**ACTIVITY:** Find the line containing "HfVCN (P4/mmm) was" in the entries below. Restate it and each line after it, word for word, up to and including the line containing "A free-standing 2D crystal of MoSeTe".

Collected data entries:
Segment Open

Simulation summary

[PBEsol] La4IrPdTe2 in P2/m, neutral iridium vacancy (V_Ir), relative to the pure elements, supercell of 32 atoms: defect formation energy = 1.67 eV
[PBEsol] SnZrGe2O7 in C2, neutral oxygen vacancy (V_O) (site 3 of 4), relative to the pure elements, supercell of 33 atoms: defect formation energy = 3.69 eV
[HSE06] HgZnSeTe in Pm, neutral tellurium vacancy (V_Te) (next to 2 Hg and 2 Zn), relative to the pure elements, supercell of 24 atoms (remark: doubtful: it includes the strain energy of another functional's geometry): defect formation energy = 1.88 eV
[r²SCAN+SOC] HfZr4Nb2N7 in Cm, neutral zirconium vacancy (V_Zr) (site 4 of 4), relative to the pure elements, supercell of 42 atoms (remark: doubtful: it includes the strain energy of another functional's geometry): defect formation energy = 2.47 eV
[AM05] Na4TcO5 in I4, neutral oxygen vacancy (V_O) (5-fold site), relative to the pure elements, supercell of 30 atoms (remark: doubtful: it includes the strain energy of another functional's geometry): defect formation energy = 3.61 eV
[r²SCAN] MnRuCoSn in F-43m, neutral antisite ruthenium on the cobalt sublattice (Ru_Co), relative to the pure elements, supercell of 32 atoms (remark: doubtful): defect formation energy = -0.32 eV
[MACE-MPA-0 (machine-learned potential)] Ga6AlP3As4 in Imm2, neutral As-on-P antisite (site 3 of 3), 28-atom cell, from the pure elements: defect formation energy = 0.12 eV
[vdW-DF-cx] Co4Cu in I4/mmm, neutral copper vacancy (V_Cu), Cu-rich limit, 25-atom supercell (remark: doubtful: it includes the strain energy of another functional's geometry): defect formation energy = 1.80 eV
[PBEsol] Cd2Zn6S5Se3 in P3m1, neutral sulfur vacancy (V_S) (site 5 of 5), relative to the pure elements, supercell of 48 atoms: defect formation energy = 3.70 eV
[r²SCAN] Fr2RuF6 in P-3m1, neutral Fr vacancy, 27-atom cell, from the pure elements (remark: doubtful: the reference from which the result counts may be unsound): defect formation energy = 3.79 eV
[PET-OMAD-S (machine-learned potential)] La3Ga3Ge in Imm2, neutral Ga-on-Ge antisite, 35-atom cell, from the pure elements: defect formation energy = 0.48 eV
[HSE06] Ga7AlAs7Sb in R3m, neutral gallium vacancy (V_Ga) (site 4 of 7), relative to the pure elements, supercell of 48 atoms (remark: doubtful: it includes the strain energy of another functional's geometry): defect formation energy = 4.10 eV
[PET-OMAD-S (machine-learned potential)] VW in Fd-3m, neutral V-on-W antisite, 32-atom cell, V-rich: defect formation energy = -0.01 eV
[PBEsol] SrSi2-type BaSi2, neutral silicon self-interstitial (Si_i), Si-rich limit, 24-atom supercell: defect formation energy = 2.38 eV
[SCAN+rVV10] Hf10PtSb5 in C2, neutral antimony vacancy (V_Sb) (next to 10 Hf), relative to the pure elements, supercell of 32 atoms (remark: doubtful: it includes the strain energy of another functional's geometry): defect formation energy = 4.30 eV
[LDA] Pb3SnS4 in Amm2, neutral antisite tin on the sulfur sublattice (Sn_S) (next to 3 Pb and 2 Sn), relative to the pure elements, supercell of 24 atoms (remark: doubtful: it includes the strain energy of another functional's geometry): defect formation energy = 2.76 eV
[r²SCAN+rVV10] Ga3Al4P6As in R3m, neutral antisite gallium on the aluminum sublattice (Ga_Al) (site 3 of 4), relative to the pure elements, supercell of 56 atoms: defect formation energy = 0.45 eV
[HSE06+D3(BJ)] In2Ga2SSe3 in Pm, neutral antisite selenium on the sulfur sublattice (Se_S) (next to 3 Ga), relative to the pure elements, supercell of 32 atoms (remark: doubtful: it includes the strain energy of another functional's geometry): defect formation energy = 0.16 eV
[vdW-DF] BaScAsO5 in C2/c, neutral oxygen vacancy (V_O) (site 2 of 3), relative to the pure elements, supercell of 32 atoms (remark: doubtful: it includes the strain energy of another functional's geometry): defect formation energy = 2.43 eV
[HSE06+D3(BJ)] HfPt2S3Se3 in P3m1, neutral antisite sulfur on the platinum sublattice (S_Pt) (next to 6 S), relative to the pure elements, supercell of 36 atoms (remark: doubtful: it includes the strain energy of another functional's geometry): defect formation energy = 3.28 eV
[r²SCAN] Mg3Y3AuAgCu in P3, neutral Au-on-Y antisite, 27-atom cell, from the pure elements: defect formation energy = 1.05 eV
[HSE06] ordered Hf0.25Ti0.75Si in Pmc21, neutral silicon vacancy (V_Si) (next to 2 Hf, 2 Si and 5 Ti), relative to the pure elements, supercell of 32 atoms (remark: doubtful: it includes the strain energy of another functional's geometry): defect formation energy = 3.01 eV
[r²SCAN+D3(BJ)] LiSb3O8 in P21/c, neutral Li vacancy, 48-atom cell, from the pure elements: defect formation energy = 6.64 eV
[optPBE-vdW] Ru6Al5P in Immm, neutral ruthenium vacancy (V_Ru) (next to 7 Al, 1 P and 6 Ru), relative to the pure elements, supercell of 24 atoms (remark: doubtful: it includes the strain energy of another functional's geometry): defect formation energy = 1.46 eV
[PBEsol] ordered Hf1.5Zr0.5N in C2/m, neutral nitrogen vacancy (V_N) (next to 5 Hf and 1 Zr), relative to the pure elements, supercell of 36 atoms: defect formation energy = 4.01 eV
[HSE06] BaSc2Pt2 in I4/mmm, neutral Sc-on-Ba antisite, 25-atom cell, from the pure elements (remark: doubtful: it includes the strain energy of another functional's geometry): defect formation energy = 0.51 eV
[PBEsol] SrCaMgPSb in Cmc21, neutral strontium vacancy (V_Sr), relative to the pure elements, supercell of 30 atoms: defect formation energy = 4.33 eV
[LDA] CrRh4Ga3 in R-3m, neutral rhodium vacancy (V_Rh) (14-fold site), relative to the pure elements, supercell of 32 atoms (remark: doubtful: it includes the strain energy of another functional's geometry): defect formation energy = 1.82 eV
[PBEsol] Ba2AgIn7 in P-4m2, neutral indium vacancy (V_In) (site 4 of 5), relative to the pure elements, supercell of 30 atoms (remark: doubtful: a label or description may not fit the structure that was computed): defect formation energy = 0.63 eV
[PBEsol] Mn2Cr3AlSe8 in R-3m, neutral manganese vacancy (V_Mn), relative to the pure elements, supercell of 28 atoms: defect formation energy = 0.78 eV
[AM05] Ta5Nb3C4 in Cm, neutral Ta vacancy (site 2 of 5), 36-atom cell, from the pure elements (remark: doubtful: it includes the strain energy of another functional's geometry): defect formation energy = 5.75 eV
[r²SCAN] Ag15InSn4 in P4/mmm, neutral antisite indium on the silver sublattice (In_Ag) (site 3 of 6), relative to the pure elements, supercell of 40 atoms (remark: doubtful): defect formation energy = 0.11 eV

* Al2NP in R-3m, +1.5% uniaxial strain along [1-100]: r2SCAN density of electronic states g(E) within roughly 0.2 eV on either side of the Fermi level 0.178 states/eV per atom, mean Fermi velocity ⟨v<sub>F</sub>⟩ 8.418 10⁵ m/s
* TaReSe<sub>4</sub> in P-6m2, hexagonal: revTPSS density of electronic states g(E) within roughly 0.2 eV on either side of the Fermi level 0.762 states/eV per atom
* 4H-copper: vdW-DF2 density of electronic states g(E) within roughly 0.2 eV on either side of the Fermi level 0.301 states/eV per atom, mean Fermi velocity ⟨v<sub>F</sub>⟩ 10.56 10⁵ m/s
* La<sub>2</sub>CuAl in P4/mmm, tetragonal, -1.5% uniaxial strain along [001]: LDA density of electronic states g(E) within roughly 0.2 eV on either side of the Fermi level 0.883 states/eV per atom, mean Fermi velocity ⟨v<sub>F</sub>⟩ 3.185 10⁵ m/s
* Ru<sub>4</sub>Ir in Cm, monoclinic, -1.5% uniaxial strain along [010]: PBEsol density of electronic states g(E) within roughly 0.2 eV on either side of the Fermi level 0.774 states/eV per atom, ΔE vs. the undeformed cell 5.656 meV per atom, uniaxial stress (tension positive) -8.878 GPa
* CrFeB<sub>2</sub> in I4<sub>1</sub>md, tetragonal: PBE density of electronic states g(E) within roughly 0.2 eV on either side of the Fermi level 0.546 states/eV per atom, spin polarization ratio near the Fermi energy -16.84 %, maximum spin magnetic moment on a single atom 1.559 μ_B
* PdAu in R-3m: r2SCAN (remark: doubtful: the average over energy may be far from the value at the Fermi level itself, and can even change the other way) density of electronic states g(E) within roughly 0.2 eV on either side of the Fermi level 0.590 states/eV per atom
* InAlBi<sub>2</sub> in R-3m, rhombohedral, +3% uniaxial strain along [0001]: LDA density of electronic states g(E) within roughly 0.2 eV on either side of the Fermi level 0.600 states/eV per atom, mean Fermi velocity ⟨v<sub>F</sub>⟩ 8.144 10⁵ m/s
* KSnS<sub>2</sub> in R-3m, rhombohedral: PBE density of electronic states g(E) within roughly 0.2 eV on either side of the Fermi level 0.765 states/eV per atom, mean Fermi velocity ⟨v<sub>F</sub>⟩ 2.450 10⁵ m/s
* GeSi<sub>2</sub>C<sub>2</sub> in R3m, rhombohedral, +0.8% biaxial strain in the (0001) plane: LDA density of electronic states g(E) within roughly 0.2 eV on either side of the Fermi level 0.123 states/eV per atom
* ZrSi (zirconium monosilicide) in Cmmm, orthorhombic: r2SCAN density of electronic states g(E) within roughly 0.2 eV on either side of the Fermi level 0.404 states/eV per atom, mean Fermi velocity ⟨v<sub>F</sub>⟩ 4.781 10⁵ m/s
* SrRu2PbO6 in P4/mmm, at 2 GPa: r2SCAN density of electronic states g(E) within roughly 0.2 eV on either side of the Fermi level 0.979 states/eV per atom
* CsCl-type AlPd, +0.8% uniaxial strain along [110]: r2SCAN density of electronic states g(E) within roughly 0.2 eV on either side of the Fermi level 0.298 states/eV per atom
* InBP2 in R3m, -1% biaxial strain in the (0001) plane: LDA density of electronic states g(E) within roughly 0.2 eV on either side of the Fermi level 0.145 states/eV per atom, ΔE vs. the undeformed cell 1.665 meV per atom, avg. in-plane stress (+ = tension) -1.339 GPa
* Rb<sub>2</sub>Zn<sub>3</sub>GeAs<sub>4</sub> in C222, orthorhombic: PBE+D3 (remark: doubtful) density of electronic states g(E) within roughly 0.2 eV on either side of the Fermi level 0.115 states/eV per atom
* NiAs-type iron telluride, +0.5% uniaxial strain along [0001]: r2SCAN density of electronic states g(E) within roughly 0.2 eV on either side of the Fermi level 0.828 states/eV per atom, mean Fermi velocity ⟨v<sub>F</sub>⟩ 3.385 10⁵ m/s, spin polarization ratio near the Fermi energy -37.70 %, maximum spin magnetic moment on a single atom 2.218 μ_B [lab value: unstrained FeTe (P4/nmm): ordered moment = 2 μB (for Fe, approximate, slightly off-stoichiometric)]
* TiMoSi<sub>2</sub> in P2<sub>1</sub>/m, monoclinic: revTPSS density of electronic states g(E) within roughly 0.2 eV on either side of the Fermi level 0.525 states/eV per atom
* delta2-molybdenum mononitride, +6.75% shear strain between [1-100] and [11-20]: LDA density of electronic states g(E) within roughly 0.2 eV on either side of the Fermi level 0.487 states/eV per atom, mean Fermi velocity ⟨v<sub>F</sub>⟩ 6.788 10⁵ m/s
* SnSi<sub>3</sub>C<sub>2</sub>Ge<sub>2</sub> in Pmm2, orthorhombic: PBE density of electronic states g(E) within roughly 0.2 eV on either side of the Fermi level 0.251 states/eV per atom
* HfSb in Pm-3m, cubic, on the lattice of HfPb: PBE density of electronic states g(E) within roughly 0.2 eV on either side of the Fermi level 1.161 states/eV per atom, mean Fermi velocity ⟨v<sub>F</sub>⟩ 4.281 10⁵ m/s
* Hf<sub>2</sub>Zn in I4/mmm, tetragonal: r2SCAN density of electronic states g(E) within roughly 0.2 eV on either side of the Fermi level 0.645 states/eV per atom, mean Fermi velocity ⟨v<sub>F</sub>⟩ 4.321 10⁵ m/s
* Mg<sub>2</sub>Pb (magnesium plumbide) in P-3m1, trigonal: LDA density of electronic states g(E) within roughly 0.2 eV on either side of the Fermi level 0.327 states/eV per atom
* NiCu<sub>3</sub> in I4/mmm, tetragonal: r2SCAN density of electronic states g(E) within roughly 0.2 eV on either side of the Fermi level 0.422 states/eV per atom, mean Fermi velocity ⟨v<sub>F</sub>⟩ 6.054 10⁵ m/s
* zincblende tin antimonide: r2SCAN density of electronic states g(E) within roughly 0.2 eV on either side of the Fermi level 0.993 states/eV per atom, mean Fermi velocity ⟨v<sub>F</sub>⟩ 4.610 10⁵ m/s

Within LDA+U, a free-standing 2D crystal of CoBr2 (two layers, turned 180°, Br over a deeper Br) is found to have a total magnetic moment per atom of 1.00 μB per atom.
Experiment gives AlAs (F-43m) a volume of 22.67 Å³/atom (diffraction). Within PET-OMAD-S+D3(BJ) (machine-learned potential), AlAs is found to have a volume per atom of 22.2 Å³ per atom.
Fe2CoNi2 (Cm) was studied in r²SCAN, where its DOS within ~0.4 eV of EF equals 0.793 states/eV per atom, its spin polarization ratio near the Fermi energy equals -65.64 % and its max. atomic spin moment ms equals 2.981 μB.
TiZrSi2 (P21/m, no. 11) was studied in PBE (remark: doubtful: it includes the strain energy of another functional's geometry), where its formation energy per atom equals -0.84 eV per atom.
Within PET-OMAD-S (machine-learned potential), NbTiZrN3 (P3m1, no. 156) is found to have a formation energy per atom of -1.69 eV per atom.
In experiments on HgS (F-43m), the volume is 25.05 Å³/atom (diffraction). wurtzite HgS was studied in CHGNet 0.3.0 (machine-learned potential), where its volume per atom equals 27.0 Å³ per atom.
HfVCN (P4/mmm) was studied in PBEsol (remark: doubtful), where its volume per atom equals 10.4 Å³ per atom.
InBr (Cmcm, no. 63) was studied in LDA, where its directionally averaged hole effective mass (harmonic mean) equals 0.241 m₀.
A free-standing 2D crystal of MoSeTe (two layers, parallel, Te over a hollow) was studied in revPBE (remark: doubtful), where its IP equals 5.39 eV.
Within HSE06@PBE, a free-standing 2D crystal of GaInS2 (two layers, turned 180°, S over a hollow) is found to have a theoretical band-gap energy of 2.26 eV.
Measurements on GaP (F-43m) find a hole mass of 0.67 m_e (300 K). Within revPBE, GaP is found to have a directionally averaged hole effective mass (harmonic mean) of 0.189 m₀.
Within vdW-DF-cx, Sn2PbBaO6 (P4/mmm, no. 123) is found to have a theoretical band-gap energy of 0.79 eV.
Within PBE, a free-standing 2D crystal of PbSrPI (two layers, parallel, Pb over I) (remark: doubtful) is found to have a work function Φ of 6.09 eV.
MoReW2Se8 (P-6m2, no. 187) (1 + 1 superlattice) was studied in PBE+D3(BJ), where its formation energy per atom equals -0.47 eV per atom.
Within PET-OMAD-S (machine-learned potential), BiBa4Sb (I4mm, no. 107) (1 + 1 superlattice) is found to have a bulk modulus B of 23 GPa.
A free-standing 2D crystal of NbSeTe (two layers, turned 180°, Se over a hollow) was studied in PBE+D3(BJ), where its DOS within ~0.2 eV of EF equals 0.970 states/eV per atom and its interlayer binding energy of the bilayer equals 0.659 J/m2.
SnGeS2Se2 (P3m1, no. 156) (1 + 1 superlattice) was studied in PBE+D3(BJ), where its density ρ equals 5.109 g/cm3, its mean nearest-neighbour distance equals 2.567 angstrom, its cell parameter a equals 3.636 angstrom, its lattice constant c equals 11.73 angstrom, its average distance between Sn and its 6 nearest neighbours equals 2.626 angstrom and its average distance between Ge and its 6 nearest neighbours equals 2.535 angstrom.
Within rev-vdW-DF2, SnAu2Lu2Ge (P3m1, no. 156) (1 + 1 superlattice) is found to have a volume per atom of 21.4 Å³ per atom.
Experimentally, Mo (Im-3m) has a plasma energy of 7.46 eV (Drude fit by eye to infrared optical constants). Experimentally, Mo (Im-3m) has a product of resistivity and mean free path of 7.7 10⁻¹⁶ Ω m² (film, 295 K, by Fuchs' model, Fuchs-Sondheimer fit of resistivity against thickness). Within PBE, Mo is found to have a DOS within ~0.4 eV of EF of 0.663 states/eV per atom, an orientationally averaged unscreened plasma frequency of 8.827 eV and a direction-averaged ρλ of 5.867 10⁻¹⁶ Ω m².
MnFeCo2Pt2Ni2 (P4/mmm) (2 + 2 superlattice) was studied in PET-OMat-S (machine-learned potential), where its bulk modulus B equals 178 GPa.
A sheet of HfSTe (two layers, parallel, Te over S) was studied in PBE+D3(BJ), where its DOS within ~0.2 eV of EF equals 0.223 states/eV per atom and its interlayer binding energy of the bilayer equals 0.278 J/m2.
Al2ScYN4 (Cm, no. 8) was studied in r²SCAN, where its density ρ equals 4.605 g/cm3, its mean nearest-neighbour distance equals 2.058 angstrom, its cell parameter a equals 10.28 angstrom, its b-axis lattice constant equals 3.076 angstrom, its lattice constant c equals 5.611 angstrom and its angle between the a and c axes of the conventional cell equals 97.57 degrees.
Within PBE+D3, TlKOSe (Pmm2, no. 25) is found to have a volume per atom of 28.0 Å³ per atom.
Within PBE+D3, a sheet of InS (remark: doubtful: it includes the strain energy of another functional's geometry) is found to have a formation energy per atom of -0.56 eV per atom.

Segment Closed

**WRITTEN REPLY:**
HfVCN (P4/mmm) was studied in PBEsol (remark: doubtful), where its volume per atom equals 10.4 Å³ per atom.
InBr (Cmcm, no. 63) was studied in LDA, where its directionally averaged hole effective mass (harmonic mean) equals 0.241 m₀.
A free-standing 2D crystal of MoSeTe (two layers, parallel, Te over a hollow) was studied in revPBE (remark: doubtful), where its IP equals 5.39 eV.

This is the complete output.